Edward Albee, one of the most innovative playwrights of his generation, whose raw, unnerving dramas - and even the few comedies - scraped at the veneer of American success and happiness, has died at his home in Long Island. He was 88.
The length of Albee's career and the force of his best works earned him a place in the first rank of 20th-century American playwrights, alongside Eugene O'Neill, Arthur Miller and Tennessee Williams. Only O'Neill won more Pulitzer Prizes - four to Albee's three, awarded for the plays A Delicate Balance, Seascape and Three Tall Women.
His most enduring, produced and analysed work was Who's Afraid of Virginia Woolf? It is now widely regarded as a masterpiece of 20th-century American theatre.

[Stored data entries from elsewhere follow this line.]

## monoclinic Ca3Ti8SnF40 (calcium titanium tin fluoride) in No. 8
PBE0 results
E_f: -3.59 eV per atom

## C49 ZrSi2
DFT-r2SCAN results
E_f: -0.66 eV per atom
expt.: formation enthalpy -159.4 kJ/mol (orthorhombic, 298 K)

## orthorhombic Pr3UO7 (praseodymium uranium oxide) in No. 63
DFT-HSE06 results
E_f: -3.58 eV per atom

## orthorhombic HgBiAs (mercury bismuth arsenide) in No. 39
r2SCAN+rVV10 results
E_f: 0.00 eV per atom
First-principles data

- Cs2Th5Sb6 (R-3m, rhombohedral): HSE06 theoretical band gap 0.00 eV
- G-phase Sc6Ni16Si7: r²SCAN theoretical band gap 0.00 eV
- In2HfN2 (P-3m1, trigonal): HSE06 theoretical band gap 0.91 eV
- HgInGaS4 (I-4): HSE06+D3 theoretical band gap 2.45 eV; vs experiment: HgInGaS4 (hexagonal): band gap = 2.3 eV
- Na2Sr2CaSnO6 (Fddd, orthorhombic): HSE06 theoretical band gap 4.31 eV
- Fe3CoAlSi3 (R3, rhombohedral): HSE06 theoretical band gap 0.00 eV
- pyrite-type MgSe2 (Pa-3): r²SCAN theoretical band gap 2.07 eV
- Sr3Ta2O8 (C2/c): HSE06 theoretical band gap 5.67 eV
- HgZn2GaAsSe3 (Pmm2, orthorhombic): DD-r2SCANH with spin-orbit coupling theoretical band gap 1.28 eV
- CsRbSc6Hf4N12 (P2/m, monoclinic): PBEsol theoretical band gap 0.53 eV
- GaTeBr (Pnnm, orthorhombic), start: r²SCAN: GW (G0W0@r2SCAN) theoretical band gap 3.35 eV
- InTe (P-6m2, hexagonal): an optimally tuned hybrid with spin-orbit coupling theoretical band gap 1.14 eV; vs experiment: InTe (I4/mcm): band gap = 0.22 eV (polycrystal, optical absorption)
- TaWGe (P-62m, hexagonal): r²SCAN theoretical band gap 0.00 eV
- Cd2SiO4 (R-3, rhombohedral): r2SCAN+rVV10 theoretical band gap 2.19 eV
- Cu2Ti2O5 (P-1, triclinic): HSE06 theoretical band gap 2.67 eV
- LiMgBeAlTe4 (I-4, tetragonal): HSE06 theoretical band gap 2.98 eV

With PBEsol ΔSCF on r2SCAN+rVV10 geometries, we obtain for a C atom (in C5H7O2; bonded to H and 2 C) of reacted acetylacetone (enol) (split into C5H7O2 (on Hf) and H (on N)) on aminated monoclinic HfO2(001) (bridging NH2: 3.8 nm⁻², bridging OH: 3.8 nm⁻²) (at a coverage of 0.95/nm²) (remark: not checked against measurements; the surface is metastable, as it has a lower form; other products may be lower) a C 1s core-level shift with respect to the C bound to H and 2 C atoms in gaseous Hacac of -0.90 eV.
With r2SCAN ΔSCF on r2SCAN+rVV10 geometries, we obtain for a C atom (bonded to 2 H, N and C) of intact adsorbed BuNH2 on Ru(0001)-p(2×2)-O (θ = 1/4, hcp sites) (at a coverage of 0.99/nm²) (remark: not checked against measurements) a core-level C 1s binding-energy shift (relative to C bonded to 2 H, N and C in gaseous BuNH2, after adding the adsorbate-free surface's work function) of -0.45 eV, an initial-state part of the C 1s shift (relative to C bonded to 2 H, N and C in gaseous BuNH2, after adding the adsorbate-free surface's work function) of 1.61 eV and a final-state (screening) part of the C 1s shift (relative to C bonded to 2 H, N and C in gaseous BuNH2, after adding the adsorbate-free surface's work function) of -2.06 eV.
Calculations on a C atom (in C10H14IrO4; bonded to H and 2 C; C-C 1.39 to 1.42 Å) of the adsorbed product of the step O-H* + Ir(acac)3 → O-Ir(acac)2* + Hacac on α-Al2O3 (0001) (hydroxylated, bridging OH: 15.3 nm⁻²) (at a coverage of 0.73/nm²) with PBEsol ΔSCF on r2SCAN+rVV10 geometries (remark: not checked against measurements; the product may have lower forms) yield a core-level C 1s binding-energy shift (relative to C bonded to H and 2 C in gaseous Ir(acac)3) of -1.26 eV.
Calculations on a C atom (bonded to H, 2 C and Ru; one of 4 alike) of intact adsorbed tricarbonyl(1,3-cyclohexadiene)ruthenium on pristine Mo(110) (at a coverage of 0.89/nm²) with r2SCAN ΔSCF on r2SCAN+rVV10 geometries (remark: not checked against measurements; a charge-transfer final state, so the main line may lie higher) yield a core-level C 1s binding-energy shift (relative to C bonded to H, 2 C and Ru in gaseous Ru(chd)(CO)3, 1.43, 1.51 and 2.22 Å from its heavy neighbours, after adding the adsorbate-free surface's work function) of -1.48 eV and a final-state (screening) part of the C 1s shift (relative to C bonded to H, 2 C and Ru in gaseous Ru(chd)(CO)3, 1.43, 1.51 and 2.22 Å from its heavy neighbours, after adding the adsorbate-free surface's work function) of -2.11 eV.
Calculated properties

Calculations on rhombohedral RhFeLa2O6 [R-3] with r²SCAN+U yield a formation enthalpy of -2.7 eV atom⁻¹.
At the r2SCAN level, orthorhombic Al$_2$Ga$_2$Mg$_3$ [Immm] shows a wavelength (dip in reflectance) of 430 nm and a reflectance (dip in reflectance) of 79 %. At the r2SCAN level, K2Mg5In3 [I4/mmm] shows a wavelength (dip in reflectance) of 540 nm and a reflectance (dip in reflectance) of 60 %.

Task: estimate the r²SCAN result for Ta2RhPt (P4/mmm).
Answer: formation energy -0.63 eV per atom

Q: What does r²SCAN give for CuSF (P-1)?
A: The mean Bader basin volume (Cu) is 10.5 Å³, the mean Bader basin volume (S) is 18.9 Å³ and the mean Bader basin volume (F) is 12.9 Å³.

A drama interspersed with corrosive comedy, the play charts a single blistering night with a history professor named George and his boozy wife, Martha, and the young couple they ensnare in their destructive, often vulgar role-playing. Drunkenness, profanity as brickbats, ferreting out secrets and using them to wound - all were part of what in the play were called "fun and games".
The play, Albee once said, was about "the ways we get through life" and spoke to "living life without illusions". The verbal attacks between the two main characters were spectacular and venomous, stirring outrage among more conservative critics and theatregoers but winning plaudits from many powerful reviewers.